New roles like chief communications officer have been introduced, for example. But there’s also a rise in dual-title executives, Moore said. That dynamic certainly pertains to CFOs. I previously reported that finance chiefs are taking on the COO role or even a newly combined finance chief and COO role, like at PayPal and Salesforce. And CFOs are increasingly becoming company presidents.
More skills wanted
Deloitte’s report includes an analysis of publicly available C-suite job posting data in the Lightcast Open Skills Taxonomy database, which shows the number of skills executives are asked to bring to the table is increasing. From 2018 to 2023, the average number of skills listed in a CFO job posting—at companies of all sizes—went up 19% (from approximately 12.5 skills to 14.9), according to the report. And oftentimes, these skills are in areas outside of the position’s historical mandate.
“For CFOs, business strategy is a rapidly rising skill reflected in role postings,” Moore told me. “In 2019, 32% of CFO postings included business strategy, by 2024 that number increased to 58% of postings.”

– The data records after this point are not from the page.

Q: What does PET-OMat-S (machine-learned potential) give for monoclinic Na2CaSnSTe3 (Cm)?
A: The arithmetic mean of the Voigt and Reuss shear moduli is 5.35 GPa, the Hill-averaged Young's modulus is 14.77 GPa, the Poisson's ratio (Voigt–Reuss–Hill average) is 0.380, the polycrystalline longitudinal sound velocity is 2.869 km/s, the speed of sound (shear waves, polycrystal) is 1.261 km/s and the Debye temperature ΘD from the average sound velocity is 125.8 K.

Task: estimate the PET-MAD-S 1.6 (machine-learned potential) result for hexagonal Zr2W3N5 (P-6m2).
Answer: arithmetic mean of the Voigt and Reuss shear moduli 150.7 GPa, Hill-averaged Young's modulus 378.1 GPa, C11 467.3 GPa, C12 178.3 GPa, C13 122.1 GPa and C33 532.0 GPa

Task: estimate the PET-OMAD-S (machine-learned potential) result for Pd (Fm-3m).
Answer: arithmetic mean of the Voigt and Reuss shear moduli 32.33 GPa, Hill-averaged Young's modulus 92.18 GPa, C11 219.8 GPa, C12 198.9 GPa, C44 65.59 GPa and Poisson's ratio (Voigt–Reuss–Hill average) 0.425
In the lab, it shows a shear modulus of 43 GPa (polycrystal, coarse-grained, fully dense), a Young's modulus of 117 GPa (99.5% purity), a C11 of 222.13 GPa (single crystal, 293 K, ultrasonic), a C12 of 176.04 GPa (fcc, single crystal, 300 K, adiabatic), a C44 of 71.37 GPa (single crystal, 293 K, ultrasonic) and a Poisson's ratio of 0.375.

Task: estimate the GAM result for Ta2NbAsP2 (Cc).
Answer: arithmetic mean of the Voigt and Reuss shear moduli 120.2 GPa, Hill-averaged Young's modulus 300.5 GPa, maximum zone-centre phonon frequency ω_max of the modelled cell 427.7 1/cm, ΔE_mix vs. Fdd2 Nb3AsP2 and Fdd2 Ta3AsP2 -0.297 meV/atom, Poisson's ratio (Voigt–Reuss–Hill average) 0.249 and polycrystalline longitudinal sound velocity 5.828 km/s

Task: estimate the DFT-PBEsol result for Ag2TiCl6 (R-3).
Answer: arithmetic mean of the Voigt and Reuss shear moduli 6.98 GPa, Hill-averaged Young's modulus 18.52 GPa, C11 24.28 GPa, C12 13.86 GPa and C13 11.75 GPa

Task: estimate the PET-OMat-S (machine-learned potential) result for tetragonal IrGe2 (I4/mcm).
Answer: arithmetic mean of the Voigt and Reuss shear moduli 51.70 GPa, Hill-averaged Young's modulus 139.0 GPa, energy difference ΔE with respect to the Fm-3m phase 70.67 meV/atom, Poisson's ratio (Voigt–Reuss–Hill average) 0.344, polycrystalline longitudinal sound velocity 4.366 km/s and speed of sound (shear waves, polycrystal) 2.128 km/s

Q: What does PET-OMAD-S (machine-learned potential) give for TiSiC2 (Cm)?
A: The arithmetic mean of the Voigt and Reuss shear moduli is 69.37 GPa, the Hill-averaged Young's modulus is 184.8 GPa, the Poisson's ratio (Voigt–Reuss–Hill average) is 0.332, the polycrystalline longitudinal sound velocity is 8.800 km/s, the speed of sound (shear waves, polycrystal) is 4.412 km/s and the Debye temperature ΘD from the average sound velocity is 650.0 K.

Task: estimate the MACE-MPA-0 (machine-learned potential) result for orthorhombic LuWO4 (Cmmm).
Answer: arithmetic mean of the Voigt and Reuss shear moduli 76.77 GPa, Hill-averaged Young's modulus 202.0 GPa, Poisson's ratio (Voigt–Reuss–Hill average) 0.316, polycrystalline longitudinal sound velocity 5.638 km/s, speed of sound (shear waves, polycrystal) 2.927 km/s and Debye temperature ΘD from the average sound velocity 414.1 K

Task: estimate the MACE-MPA-0 (machine-learned potential) result for orthorhombic SrTi2N3 (Immm).
Answer: arithmetic mean of the Voigt and Reuss shear moduli 76.03 GPa, Hill-averaged Young's modulus 191.9 GPa, Poisson's ratio (Voigt–Reuss–Hill average) 0.262, polycrystalline longitudinal sound velocity 6.968 km/s, speed of sound (shear waves, polycrystal) 3.957 km/s and Debye temperature ΘD from the average sound velocity 559.3 K

Q: What does PET-OMat-S+D3(BJ) (machine-learned potential) give for CsNaHgSe2 (I-4m2)?
A: The arithmetic mean of the Voigt and Reuss shear moduli is 12.38 GPa, the Hill-averaged Young's modulus is 31.19 GPa, the C11 is 46.25 GPa, the C12 is 12.08 GPa, the C13 is 12.91 GPa and the C33 is 29.90 GPa.

Task: estimate the MACE-MPA-0 (machine-learned potential) result for orthorhombic Mg2ZrO4 (Imma).
Answer: arithmetic mean of the Voigt and Reuss shear moduli 69.03 GPa, Hill-averaged Young's modulus 177.8 GPa, Poisson's ratio (Voigt–Reuss–Hill average) 0.288, polycrystalline longitudinal sound velocity 7.654 km/s, speed of sound (shear waves, polycrystal) 4.178 km/s and Debye temperature ΘD from the average sound velocity 602.1 K

Task: estimate the MACE-MPA-0 (machine-learned potential) result for tetragonal Cs3RbMg4Bi4 (I4mm).
Answer: arithmetic mean of the Voigt and Reuss shear moduli 10.16 GPa, Hill-averaged Young's modulus 25.38 GPa, maximum zone-centre phonon frequency ω_max of the modelled cell 225.7 1/cm, ΔE_mix vs. P4/nmm CsMgBi and P4/nmm RbMgBi 1.020 meV/atom, Poisson's ratio (Voigt–Reuss–Hill average) 0.249 and polycrystalline longitudinal sound velocity 2.462 km/s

Mo4CoNb (space group Cmm2), (001) in-plane biaxial strain of +0.8% by DFT (r2SCAN) -> average volume per atom 15.2 Å3/atom
Al4ZnCa (space group F-43m) by PET-OMAD-S (machine-learned potential) (remark: without LO-TO splitting) -> highest Γ-point phonon frequency 406 cm-1
Al2GaAs2Sb (space group Pm) by DFT-PBEsol -> electron effective mass m* 0.20 m_0
Al3CuCa2 (space group R-3m) by r2SCAN+SOC -> DOS within ~0.2 eV of E_F 0.451 states/eV per atom
HgAgPO4 (space group Pc) by DFT (r2SCAN) -> heat of formation -1.35 eV/atom
Cr2O (space group P-3m1), in the V2O lattice by r2SCAN+SOC -> net magnetization 1.45 μB per atom
cubic perovskite cesium cadmium chloride, (001) in-plane biaxial strain of +1.5% by BLYP -> average volume per atom 32.7 Å3/atom; vs measured: unstrained CsCdCl3 (Pm-3m): volume = 28.12 Å³/atom (diffraction)
Ag2CdSc (space group P4mm) by hybrid DFT (HSE06) -> heat of formation -0.18 eV/atom
ZrMoN (space group Pmn21) by DFT (LDA) (remark: doubtful: it includes the strain energy of another functional's geometry) -> heat of formation -1.07 eV/atom
Zn4S3Se (space group P-4m2), under 16 GPa pressure by DFT-PBEsol -> frequency of the lowest Γ-point optical mode (negative values denote imaginary frequencies) 41.31 cm-1, mean high-frequency relative permittivity 6.425, directionally averaged long-wavelength refractive index 2.535, birefringence Δn (n_e − n_o) -0.004
AgK2Sb (space group Cmcm), -1.5% [100] uniaxial strain by DFT (r2SCAN) (remark: without LO-TO splitting) -> highest Γ-point phonon frequency 191 cm-1
InAl5P3Bi3 (space group P3m1) by DFT-PBEsol -> heat of formation -0.07 eV/atom
Ga4Zn2InMgBa2 (space group C222) by HISS -> average volume per atom 23.8 Å3/atom
NiRhTa (space group P63/mmc) by hybrid DFT (HSE06) (remark: doubtful) -> DOS within ~0.2 eV of E_F 0.205 states/eV per atom
CuGdO2 (space group P63/mmc), (0001) in-plane biaxial strain of -3% by DFT-PBEsol -> a 3.482 Å, lattice parameter c 11.49 Å, crystallographic density D_x 6.957 g/cm³, mean distance to the closest neighbouring atom 1.918 Å, minimum first-shell distance around O 1.798 Å, longest center-to-vertex distance in the O coordination polyhedron 1.798 Å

Other skills growing in demand are data and financial analysis, risk management, and regulatory and legal compliance skills, she said. “In a recent Deloitte CFO Signals survey, we also asked CFOs what three traits, skills or experience are most important when identifying their possible successors,” she explained. “Operational experience was the most-cited answer, followed by familiarity with new technologies and network leadership.”
Although the scope of the role has expanded outside of number crunching, that’s still a necessary foundation. The top two skills represented in CFO job postings every year are general accounting and general finance, Moore said.
“The changes we observed in the C-suite from 2018 to 2023 are among the most significant shifts in executive leadership we've analyzed,” she said. It marks a “fundamental transformation in how companies structure their leadership,” she added.
The convergence of rapid digital transformation, evolving regulatory landscapes, and heightened business complexity makes this five-year period particularly profound, Moore said. Companies had to rethink traditional leadership models.
“While past shifts have been driven by specific trends, such as globalization or financial crises, this transformation is broader and touches nearly every function,” she said.
Another key finding is an “overwhelming consensus” among executives that human skills, such as adaptability, collaboration, and strategic thinking, will remain essential for leadership success, Moore said.